Lieberman's boomerang reminds us that voters represent a meager percentage of the total populace — and that bloggers are an even tinier subset of that group. Consequently, what appears to be a coast-to-coast juggernaut on a 17-inch monitor is, in the real world, simply an elaborate PC-to-PC chain letter — enthusiastic, but not necessarily the national mindset.
"There isn't much point in detailing the chest thumping of the various blognut extremists," wrote Time's Joe Klein in his analysis of the Lamont victory. "Their reach is minuscule."
For those who think Klein is underestimating the power of the blog, I have four words: Howard Dean for president.
Among the Kossack "blognuts" and the Hollyweirdos on HuffnPuff, there are enough cockamamie demonstrations of grandiosity, egomania and shrill hysteric mass psychosis to fill Comintern or Walpurgisnacht. Now cable TV has a failed sportscaster shrieking that Rumsfeld is a fascist for calling Islamofascists fascist! But sensible Joe Klein, who writes at the Brewster Women's Library right down the road from our place on Cape Cod, sums it up correctly with "Their reach is minuscule." Kluger compares the Kossacks and Hollyweirdos [and their far-right counterparts] in terms of child-rearing:
Ever since the first smarty-pants posted his first unsolicited opinion on the Internet, Americans have become captivated by blog-o-mania — for good reason. For once, we own and operate our own public medium. Power to the people. Vox populi. Yadda-yadda.
And yet, as the scrambling suits at Lamont headquarters....now know, it's easy to be seduced by one's own hype, especially when that hype is preceded by a "www." Now it's time to play catch-up ball. Lamont's handlers will have to face a candidate who will surely try to have it both ways on the campaign trail.... That's the way the blog bounces.

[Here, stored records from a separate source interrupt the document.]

Cubic KLiO from first principles

This crystal was modelled from Li2O (Fm-3m) by replacing 50% of the Li by Ag in an ordered pattern, then replacing Ag by K.

Our DFT code relaxed the cell in r2SCAN, with our DFT code's soft PAW datasets, plane waves to 500 eV, Gaussian smearing of 0.02 eV. That geometry also served for RPA@r2SCAN (VASP). A copy was also relaxed with the hybrid HSE06 (VASP) and PBEsol (VASP).

Computing times, on virtual CPUs of a shared AMD EPYC server
Method | k-points | One run
r2SCAN (our DFT code) | 10×10×10 | 23 s on 1 CPU
PBEsol (VASP) | 10×10×10 | not given
rSCAN (GPAW) | 10×10×10 | not given
HISS (our DFT code) | 4×4×4 | 15 s on 1 CPU
HSE06 (VASP) | 4×4×4 | not given
RPA@r2SCAN (VASP) | n/a | not given
HSE06+BSE (VASP) | 11×11×11 | not given
One run is the wall time to compute the 3-atom cell from scratch, at fixed geometry with those k-points, plus any analysis of its bands, orbitals and charges, which differs between methods. Semilocal runs correct the energies, forces and stresses of HISS (our DFT code) and HSE06 (VASP) for a coarse k-mesh, and a single run's time leaves them out. The time of a method with +BSE in its name includes its semilocal bands and screening, but not the run whose gap it borrows. The RPA's time for a cell covers about twenty starts of its program, on the primitive cell and several k-meshes, which count as one run.

A machine-learned potential finds that this structure, once disturbed, distorts and gains at least 323 meV per atom. The RPA's numerical error is about 5 meV per atom in a crystal with a clear gap and 15 in one without, or at times three times that, so it doesn't resolve smaller differences. The HSE06 k-mesh is coarse, which can put its gap about 0.1 eV off.

The crystal is cubic (F-43m). Its primitive cell in extended XYZ format, in Å:
3
Lattice="0 2.8996 2.8996 -2.8996 2.8996 0 -2.8996 0 2.8996" pbc="T T T"
Li -4.349 4.349 4.349
K -1.45 1.45 1.45
O 0 0 0

Property | r2SCAN | HSE06 | PBEsol | RPA@r2SCAN
Band gap (eV) | 2.86 | 3.78 | 2.40 | n/a
Formation energy (eV/atom) | −1.146 | −1.024 | −1.102 | −1.197
Volume per atom (Å³) | 16.25 | 16.24 | 16.04 | n/a
Mean static permittivity | n/a | n/a | 16.9 | n/a
Harmonic-mean electron mass (m_e) | 0.472 | 0.469 | 0.448 | n/a
Mean electronic permittivity | n/a | n/a | 3.27 | n/a

In r2SCAN the gap is indirect; the valence edge is mainly O p; the conduction edge is mainly K s and Li s. Excitons were added by the Bethe-Salpeter equation (HSE06+BSE, in VASP), on r2SCAN bands moved rigidly to the gap of HSE06. In tests, such excitons' binding energies lay 10 to 90% above those of published calculations. The ions are held still. In a polar crystal their screening weakens the real binding, at times severalfold if it is well under 1 eV. The equation's k-mesh and limited bands can put its refractive index 5% off, or 10% near the absorption edge. HSE06's gap is often 1 to 3 eV too narrow in a wide-gap crystal, and about 1 eV in a thin film, which puts the excitons too low by as much, and an index up to 15% too high. In HSE06+BSE, the lowest direct exciton's binding energy is 0.83 eV, the lowest bright exciton's energy is 3.22 eV and the mean refractive index at 589 nm is 2.03. The binding energy counts from the smallest direct gap, and that exciton is bright.

At 0 K, r2SCAN finds no imaginary vibration at the zone centre, though PBEsol finds it unstable against strain.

Computed properties of LaCeAu2Sb2Bi2 (Pmm2)

LaCeAu2Sb2Bi2 was modelled from LaAuSbBi (Pmm2; itself made from LaAuSb2 by substitution) by making a 1 + 1 superlattice of La and Ce (010) planes ({100} on the underlying tetragonal axes).

How was it computed?
VASP relaxed the cell in PBEsol, with PBE PAW potentials (Sb, La, Ce, Au, Bi_d), a 500 eV cutoff, Gaussian smearing of 0.1 eV. That geometry also served for r2SCAN (VASP). A copy was also relaxed with the machine-learned potential MACE-MPA-0.

Computing times, on virtual CPUs of a shared Intel Xeon server
Method | k-points | One run
PBEsol (VASP) | 9×9×4 | 3.4 min on 16 CPUs
r2SCAN (VASP) | 9×9×4 | 51 min on 8 CPUs
MACE-MPA-0 | n/a | under 1 s on 1 CPU
One run is the wall time to compute the 8-atom cell from scratch, at fixed geometry with those k-points, plus any analysis of its bands, orbitals and charges, which differs between methods.

The spins were started parallel, and another order may lie lower.

Where are the atoms?
data_LaCeAu2Sb2Bi2
_symmetry_space_group_name_H-M 'Pmm2'
_symmetry_Int_Tables_number 25
_cell_length_a 4.521
_cell_length_b 4.522
_cell_length_c 9.934
_cell_angle_alpha 90
_cell_angle_beta 90
_cell_angle_gamma 90
loop_
_atom_site_label
_atom_site_fract_x
_atom_site_fract_y
_atom_site_fract_z
Sb1 0.5 0.5 0.5078
Sb2 0.5 0 0.8143
Ce1 0 0.5 0.7585
La1 0.5 0 0.2467
Au1 0 0 0.9916
Au2 0.5 0.5 0.9915
Bi1 0 0 0.5072
Bi2 0 0.5 0.1825

What does the calculation predict?
Property | Method and value
Formation energy (eV/atom) | PBEsol gives −0.688, MACE-MPA-0 gives −0.674
Spin moment per atom (μB) | PBEsol gives 0.04, r2SCAN gives 0.10
Volume per atom (Å³) | PBEsol gives 25.39, MACE-MPA-0 gives 26.93
Bulk modulus (GPa) | MACE-MPA-0 gives 60

It has no band gap in PBEsol, and the states at the Fermi level are mainly Ce f.

What is known of its stability?
At 0 K, MACE-MPA-0 finds no imaginary vibration in a supercell of 32 atoms.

Magnetic moments of Eu5Si2Bi2 (Cmce)

The starting structure is that of Tm5Si2Sb2 (Cmce), with Tm replaced by Eu, and Sb replaced by Bi.

VASP relaxed the atoms and the lattice in PBE+U, with PBE PAW potentials (Si, Eu, Bi), a 520 eV cutoff, Gaussian smearing of 0.1 eV, U = 6 eV on Eu f and 4×4×3 k-points along the computed cell's own vectors. The spins are collinear and spin–orbit coupling is left out, so no moment has an orbital part. An atom's moment is the part within a sphere round it, so the atoms' moments needn't add up to the cell's. In a test, a search of spin orders like the one below ended with antiparallel spins for three in four known antiferromagnets, and with parallel ones for seven in eight ferromagnets.

Computing times, on virtual CPUs of a shared server
Method | k-points | Work | Runs | Total CPU time
PBE+U (VASP) | 4×4×3 | 1 cell of 18 atoms, relaxed | 5 | 89 h
A total includes any relaxation, mostly from another method's geometry, and further runs for band edges, spin states, other properties or references, whose cells and meshes can differ.

The PBE+U formation energy is against the pure elements, each relaxed by the same method, and has no fitted corrections. In a test on known compounds, such values lay typically 0.05 eV per atom from measured enthalpies, and over 0.18 in one case of ten. It doesn't show whether the crystal is stable against other compounds.

The crystal is orthorhombic, Cmce (No. 64), with a = 16.601 Å, b = 8.539 Å, c = 8.350 Å. These and the sites are of the conventional cell, and the computed one has 18 atoms.

Element | Site | Position | Spin moment in PBE+U (μB)
Si | 8f | 0, 0.0980, 0.3989 | 0.04
Eu | 16g | 0.1330, 0.3178, 0.1781 | 6.76
Eu | 4a | 0, 0, 0 | 6.78
Bi | 8d | 0.2105, 0, 0 | −0.07

Net spin moment of the 18-atom cell: PBE+U gives 72.38 μB
Formation energy: PBE+U gives −0.623 eV/atom
Volume: PBE+U gives 32.88 Å³ per atom

In PBE+U the state given has parallel spins, and no gap or one of under 0.1 eV. Its spins started with sizes of 7 μB on Eu. The crystal was first relaxed from a start with parallel spins, and two other patterns of signs were then tried at that geometry. The first state is the one given. The nearest other had antiparallel spins that don't cancel, with a net moment of 58.26 μB for this cell, and lay 1 meV per atom of Eu above it. So small a difference leaves the true order open. The relaxation kept the symmetry of the atoms and their starting spins. Any distortions of under 0.02 Å were then averaged out.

As an occasional blogger myself, I'm still wary of the phenomenon. On one hand, it can be liberating to log on and spout off, unencumbered by editorial oversight.
On the other hand, as August 2006 clearly demonstrates, bloggers can just as easily get it wrong. That's worth remembering.
The whole thing reminds me of child-rearing. As the parent of any toddler can tell you, the younger the child, the louder the screams for attention — and quite often, the degree of the crisis is in reverse proportion to the decibels of the bellows.
To that end, it's important to remember that the blogosphere is still in its infancy, and like any kid, it needs to be watched very carefully.
I disagree if this means monitoring for violations of PC or censorship for vulgar or obscene language. Bloggers are as various and diverse as the general population. For every dozen bloggers on the left, there are close to a dozen on the right. It's the old "marketplace of ideas" pushed to the ultimate individualism of American democracy. Or Leibnizian monadism, if you wish a continental nuance.
Blogging should be monitored only for the sort of plots and conspiracies uncovered by the Canadian police when they found twenty-three "normal, average Canadian citizens" [who coincidentally all had Muslim names] conspiring to blow up the Toronto HQ of the National Police and some government buildings in Ottawa.
But perhaps I am confusing chat rooms with blogging. Unlike the paranoids on the civil liberty barricades, I believe some monitoring [not supervising] by government authorities is okay. So NSA wiretaps for national security are also okay by me, as long as they have some basis in blocking terrorism or apprehending criminals.
In these cases, the common good supersedes individual rights of privacy.